[What is being asked] Could you copy every record exactly as it appears?

[Data for this exercise]

######

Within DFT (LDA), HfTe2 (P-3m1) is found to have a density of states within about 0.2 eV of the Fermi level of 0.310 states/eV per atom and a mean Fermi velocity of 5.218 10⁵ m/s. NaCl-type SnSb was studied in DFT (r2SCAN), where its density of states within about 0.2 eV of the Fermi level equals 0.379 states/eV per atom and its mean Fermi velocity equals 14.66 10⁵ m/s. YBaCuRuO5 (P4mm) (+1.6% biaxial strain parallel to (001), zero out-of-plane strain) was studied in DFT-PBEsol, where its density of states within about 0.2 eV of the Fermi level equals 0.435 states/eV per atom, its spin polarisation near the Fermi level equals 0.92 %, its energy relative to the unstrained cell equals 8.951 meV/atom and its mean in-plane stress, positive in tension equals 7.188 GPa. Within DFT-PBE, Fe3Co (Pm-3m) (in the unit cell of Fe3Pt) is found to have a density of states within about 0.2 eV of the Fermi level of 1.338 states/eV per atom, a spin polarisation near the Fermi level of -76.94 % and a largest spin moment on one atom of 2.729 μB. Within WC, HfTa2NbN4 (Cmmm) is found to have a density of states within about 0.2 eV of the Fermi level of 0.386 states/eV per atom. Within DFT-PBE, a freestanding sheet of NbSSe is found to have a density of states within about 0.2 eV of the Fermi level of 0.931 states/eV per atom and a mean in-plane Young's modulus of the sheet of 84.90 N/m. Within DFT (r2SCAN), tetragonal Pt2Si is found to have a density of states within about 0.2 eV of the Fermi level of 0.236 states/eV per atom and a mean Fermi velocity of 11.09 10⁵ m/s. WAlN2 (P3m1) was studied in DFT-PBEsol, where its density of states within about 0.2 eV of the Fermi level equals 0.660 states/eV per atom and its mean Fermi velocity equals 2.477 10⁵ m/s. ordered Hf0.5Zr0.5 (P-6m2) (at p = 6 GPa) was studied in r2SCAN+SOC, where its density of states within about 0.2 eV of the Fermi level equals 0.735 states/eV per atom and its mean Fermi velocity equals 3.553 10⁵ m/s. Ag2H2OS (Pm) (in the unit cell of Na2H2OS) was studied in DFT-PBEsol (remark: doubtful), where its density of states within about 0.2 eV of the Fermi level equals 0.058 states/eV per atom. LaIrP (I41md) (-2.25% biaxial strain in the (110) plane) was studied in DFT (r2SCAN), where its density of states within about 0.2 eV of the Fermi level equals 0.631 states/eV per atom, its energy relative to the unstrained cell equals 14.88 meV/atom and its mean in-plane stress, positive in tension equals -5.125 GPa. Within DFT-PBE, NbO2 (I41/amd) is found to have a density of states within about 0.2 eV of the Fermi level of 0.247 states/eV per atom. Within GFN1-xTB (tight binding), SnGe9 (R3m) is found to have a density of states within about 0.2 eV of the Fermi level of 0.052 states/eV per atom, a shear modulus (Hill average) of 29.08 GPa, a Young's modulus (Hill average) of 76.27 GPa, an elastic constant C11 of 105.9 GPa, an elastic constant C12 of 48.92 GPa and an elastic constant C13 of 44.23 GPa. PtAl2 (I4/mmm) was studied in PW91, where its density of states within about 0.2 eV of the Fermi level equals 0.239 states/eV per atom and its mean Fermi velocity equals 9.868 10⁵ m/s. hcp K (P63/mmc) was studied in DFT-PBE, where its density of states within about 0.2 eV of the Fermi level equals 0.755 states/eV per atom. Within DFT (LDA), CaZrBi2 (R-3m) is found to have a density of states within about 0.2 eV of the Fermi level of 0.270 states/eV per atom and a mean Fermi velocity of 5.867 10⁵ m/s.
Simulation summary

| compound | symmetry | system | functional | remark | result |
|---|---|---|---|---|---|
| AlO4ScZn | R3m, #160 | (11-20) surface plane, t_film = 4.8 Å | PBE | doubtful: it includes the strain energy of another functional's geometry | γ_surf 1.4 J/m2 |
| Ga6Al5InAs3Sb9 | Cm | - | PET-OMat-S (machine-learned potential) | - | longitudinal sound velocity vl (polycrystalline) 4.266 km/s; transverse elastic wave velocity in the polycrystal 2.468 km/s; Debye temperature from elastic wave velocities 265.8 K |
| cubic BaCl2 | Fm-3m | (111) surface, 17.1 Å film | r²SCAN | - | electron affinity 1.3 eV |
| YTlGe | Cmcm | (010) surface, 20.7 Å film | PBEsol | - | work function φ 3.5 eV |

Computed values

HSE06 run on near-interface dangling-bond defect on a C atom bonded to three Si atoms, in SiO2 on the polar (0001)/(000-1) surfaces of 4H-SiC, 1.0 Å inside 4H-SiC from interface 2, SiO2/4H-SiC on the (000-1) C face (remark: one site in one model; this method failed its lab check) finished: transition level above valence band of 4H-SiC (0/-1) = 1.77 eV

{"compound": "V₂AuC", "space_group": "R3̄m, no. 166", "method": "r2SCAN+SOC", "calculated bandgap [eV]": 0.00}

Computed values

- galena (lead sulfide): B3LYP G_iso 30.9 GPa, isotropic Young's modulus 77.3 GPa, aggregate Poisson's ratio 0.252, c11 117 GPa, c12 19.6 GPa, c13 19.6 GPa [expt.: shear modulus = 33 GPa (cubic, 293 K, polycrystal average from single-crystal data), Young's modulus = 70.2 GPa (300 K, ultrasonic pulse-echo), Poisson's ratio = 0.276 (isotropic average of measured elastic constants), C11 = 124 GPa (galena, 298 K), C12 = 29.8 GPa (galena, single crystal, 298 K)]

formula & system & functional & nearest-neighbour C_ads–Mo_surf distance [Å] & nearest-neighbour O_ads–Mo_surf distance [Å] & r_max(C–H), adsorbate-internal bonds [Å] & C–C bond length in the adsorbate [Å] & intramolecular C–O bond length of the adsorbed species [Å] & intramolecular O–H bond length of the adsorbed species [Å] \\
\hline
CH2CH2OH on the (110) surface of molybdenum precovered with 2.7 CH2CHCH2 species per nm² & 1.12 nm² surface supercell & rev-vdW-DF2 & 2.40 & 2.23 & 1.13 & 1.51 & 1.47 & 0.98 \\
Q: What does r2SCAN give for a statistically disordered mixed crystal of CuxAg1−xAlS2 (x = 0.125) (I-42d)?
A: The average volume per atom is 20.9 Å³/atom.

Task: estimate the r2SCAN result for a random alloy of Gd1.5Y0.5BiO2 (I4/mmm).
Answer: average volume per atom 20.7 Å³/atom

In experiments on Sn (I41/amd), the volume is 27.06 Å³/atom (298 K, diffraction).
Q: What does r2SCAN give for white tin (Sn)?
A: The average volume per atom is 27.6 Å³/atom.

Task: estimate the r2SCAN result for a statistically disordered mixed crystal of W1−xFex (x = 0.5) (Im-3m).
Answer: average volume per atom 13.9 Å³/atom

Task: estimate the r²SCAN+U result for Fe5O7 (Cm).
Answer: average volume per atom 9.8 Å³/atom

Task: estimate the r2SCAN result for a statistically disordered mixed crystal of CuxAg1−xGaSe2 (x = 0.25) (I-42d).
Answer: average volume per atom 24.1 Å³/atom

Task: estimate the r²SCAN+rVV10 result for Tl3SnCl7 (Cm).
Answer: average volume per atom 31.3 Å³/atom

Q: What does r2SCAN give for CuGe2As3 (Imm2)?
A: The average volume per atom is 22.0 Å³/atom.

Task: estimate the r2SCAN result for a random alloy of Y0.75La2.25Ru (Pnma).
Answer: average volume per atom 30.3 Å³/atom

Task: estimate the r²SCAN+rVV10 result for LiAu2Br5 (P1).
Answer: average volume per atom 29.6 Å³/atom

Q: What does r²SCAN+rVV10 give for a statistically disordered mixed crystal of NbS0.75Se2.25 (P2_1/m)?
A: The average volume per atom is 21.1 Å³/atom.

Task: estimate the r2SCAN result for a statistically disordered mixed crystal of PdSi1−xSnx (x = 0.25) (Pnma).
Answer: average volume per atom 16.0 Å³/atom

######

[Response to this exercise]
Within DFT (LDA), HfTe2 (P-3m1) is found to have a density of states within about 0.2 eV of the Fermi level of 0.310 states/eV per atom and a mean Fermi velocity of 5.218 10⁵ m/s. NaCl-type SnSb was studied in DFT (r2SCAN), where its density of states within about 0.2 eV of the Fermi level equals 0.379 states/eV per atom and its mean Fermi velocity equals 14.66 10⁵ m/s. YBaCuRuO5 (P4mm) (+1.6% biaxial strain parallel to (001), zero out-of-plane strain) was studied in DFT-PBEsol, where its density of states within about 0.2 eV of the Fermi level equals 0.435 states/eV per atom, its spin polarisation near the Fermi level equals 0.92 %, its energy relative to the unstrained cell equals 8.951 meV/atom and its mean in-plane stress, positive in tension equals 7.188 GPa. Within DFT-PBE, Fe3Co (Pm-3m) (in the unit cell of Fe3Pt) is found to have a density of states within about 0.2 eV of the Fermi level of 1.338 states/eV per atom, a spin polarisation near the Fermi level of -76.94 % and a largest spin moment on one atom of 2.729 μB. Within WC, HfTa2NbN4 (Cmmm) is found to have a density of states within about 0.2 eV of the Fermi level of 0.386 states/eV per atom. Within DFT-PBE, a freestanding sheet of NbSSe is found to have a density of states within about 0.2 eV of the Fermi level of 0.931 states/eV per atom and a mean in-plane Young's modulus of the sheet of 84.90 N/m. Within DFT (r2SCAN), tetragonal Pt2Si is found to have a density of states within about 0.2 eV of the Fermi level of 0.236 states/eV per atom and a mean Fermi velocity of 11.09 10⁵ m/s. WAlN2 (P3m1) was studied in DFT-PBEsol, where its density of states within about 0.2 eV of the Fermi level equals 0.660 states/eV per atom and its mean Fermi velocity equals 2.477 10⁵ m/s. ordered Hf0.5Zr0.5 (P-6m2) (at p = 6 GPa) was studied in r2SCAN+SOC, where its density of states within about 0.2 eV of the Fermi level equals 0.735 states/eV per atom and its mean Fermi velocity equals 3.553 10⁵ m/s. Ag2H2OS (Pm) (in the unit cell of Na2H2OS) was studied in DFT-PBEsol (remark: doubtful), where its density of states within about 0.2 eV of the Fermi level equals 0.058 states/eV per atom. LaIrP (I41md) (-2.25% biaxial strain in the (110) plane) was studied in DFT (r2SCAN), where its density of states within about 0.2 eV of the Fermi level equals 0.631 states/eV per atom, its energy relative to the unstrained cell equals 14.88 meV/atom and its mean in-plane stress, positive in tension equals -5.125 GPa. Within DFT-PBE, NbO2 (I41/amd) is found to have a density of states within about 0.2 eV of the Fermi level of 0.247 states/eV per atom. Within GFN1-xTB (tight binding), SnGe9 (R3m) is found to have a density of states within about 0.2 eV of the Fermi level of 0.052 states/eV per atom, a shear modulus (Hill average) of 29.08 GPa, a Young's modulus (Hill average) of 76.27 GPa, an elastic constant C11 of 105.9 GPa, an elastic constant C12 of 48.92 GPa and an elastic constant C13 of 44.23 GPa. PtAl2 (I4/mmm) was studied in PW91, where its density of states within about 0.2 eV of the Fermi level equals 0.239 states/eV per atom and its mean Fermi velocity equals 9.868 10⁵ m/s. hcp K (P63/mmc) was studied in DFT-PBE, where its density of states within about 0.2 eV of the Fermi level equals 0.755 states/eV per atom. Within DFT (LDA), CaZrBi2 (R-3m) is found to have a density of states within about 0.2 eV of the Fermi level of 0.270 states/eV per atom and a mean Fermi velocity of 5.867 10⁵ m/s.
Simulation summary

| compound | symmetry | system | functional | remark | result |
|---|---|---|---|---|---|
| AlO4ScZn | R3m, #160 | (11-20) surface plane, t_film = 4.8 Å | PBE | doubtful: it includes the strain energy of another functional's geometry | γ_surf 1.4 J/m2 |
| Ga6Al5InAs3Sb9 | Cm | - | PET-OMat-S (machine-learned potential) | - | longitudinal sound velocity vl (polycrystalline) 4.266 km/s; transverse elastic wave velocity in the polycrystal 2.468 km/s; Debye temperature from elastic wave velocities 265.8 K |
| cubic BaCl2 | Fm-3m | (111) surface, 17.1 Å film | r²SCAN | - | electron affinity 1.3 eV |
| YTlGe | Cmcm | (010) surface, 20.7 Å film | PBEsol | - | work function φ 3.5 eV |

Computed values

HSE06 run on near-interface dangling-bond defect on a C atom bonded to three Si atoms, in SiO2 on the polar (0001)/(000-1) surfaces of 4H-SiC, 1.0 Å inside 4H-SiC from interface 2, SiO2/4H-SiC on the (000-1) C face (remark: one site in one model; this method failed its lab check) finished: transition level above valence band of 4H-SiC (0/-1) = 1.77 eV

{"compound": "V₂AuC", "space_group": "R3̄m, no. 166", "method": "r2SCAN+SOC", "calculated bandgap [eV]": 0.00}

Computed values

- galena (lead sulfide): B3LYP G_iso 30.9 GPa, isotropic Young's modulus 77.3 GPa, aggregate Poisson's ratio 0.252, c11 117 GPa, c12 19.6 GPa, c13 19.6 GPa [expt.: shear modulus = 33 GPa (cubic, 293 K, polycrystal average from single-crystal data), Young's modulus = 70.2 GPa (300 K, ultrasonic pulse-echo), Poisson's ratio = 0.276 (isotropic average of measured elastic constants), C11 = 124 GPa (galena, 298 K), C12 = 29.8 GPa (galena, single crystal, 298 K)]

formula & system & functional & nearest-neighbour C_ads–Mo_surf distance [Å] & nearest-neighbour O_ads–Mo_surf distance [Å] & r_max(C–H), adsorbate-internal bonds [Å] & C–C bond length in the adsorbate [Å] & intramolecular C–O bond length of the adsorbed species [Å] & intramolecular O–H bond length of the adsorbed species [Å] \\
\hline
CH2CH2OH on the (110) surface of molybdenum precovered with 2.7 CH2CHCH2 species per nm² & 1.12 nm² surface supercell & rev-vdW-DF2 & 2.40 & 2.23 & 1.13 & 1.51 & 1.47 & 0.98 \\
Q: What does r2SCAN give for a statistically disordered mixed crystal of CuxAg1−xAlS2 (x = 0.125) (I-42d)?
A: The average volume per atom is 20.9 Å³/atom.

Task: estimate the r2SCAN result for a random alloy of Gd1.5Y0.5BiO2 (I4/mmm).
Answer: average volume per atom 20.7 Å³/atom

In experiments on Sn (I41/amd), the volume is 27.06 Å³/atom (298 K, diffraction).
Q: What does r2SCAN give for white tin (Sn)?
A: The average volume per atom is 27.6 Å³/atom.

Task: estimate the r2SCAN result for a statistically disordered mixed crystal of W1−xFex (x = 0.5) (Im-3m).
Answer: average volume per atom 13.9 Å³/atom

Task: estimate the r²SCAN+U result for Fe5O7 (Cm).
Answer: average volume per atom 9.8 Å³/atom

Task: estimate the r2SCAN result for a statistically disordered mixed crystal of CuxAg1−xGaSe2 (x = 0.25) (I-42d).
Answer: average volume per atom 24.1 Å³/atom

Task: estimate the r²SCAN+rVV10 result for Tl3SnCl7 (Cm).
Answer: average volume per atom 31.3 Å³/atom

Q: What does r2SCAN give for CuGe2As3 (Imm2)?
A: The average volume per atom is 22.0 Å³/atom.

Task: estimate the r2SCAN result for a random alloy of Y0.75La2.25Ru (Pnma).
Answer: average volume per atom 30.3 Å³/atom

Task: estimate the r²SCAN+rVV10 result for LiAu2Br5 (P1).
Answer: average volume per atom 29.6 Å³/atom

Q: What does r²SCAN+rVV10 give for a statistically disordered mixed crystal of NbS0.75Se2.25 (P2_1/m)?
A: The average volume per atom is 21.1 Å³/atom.

Task: estimate the r2SCAN result for a statistically disordered mixed crystal of PdSi1−xSnx (x = 0.25) (Pnma).
Answer: average volume per atom 16.0 Å³/atom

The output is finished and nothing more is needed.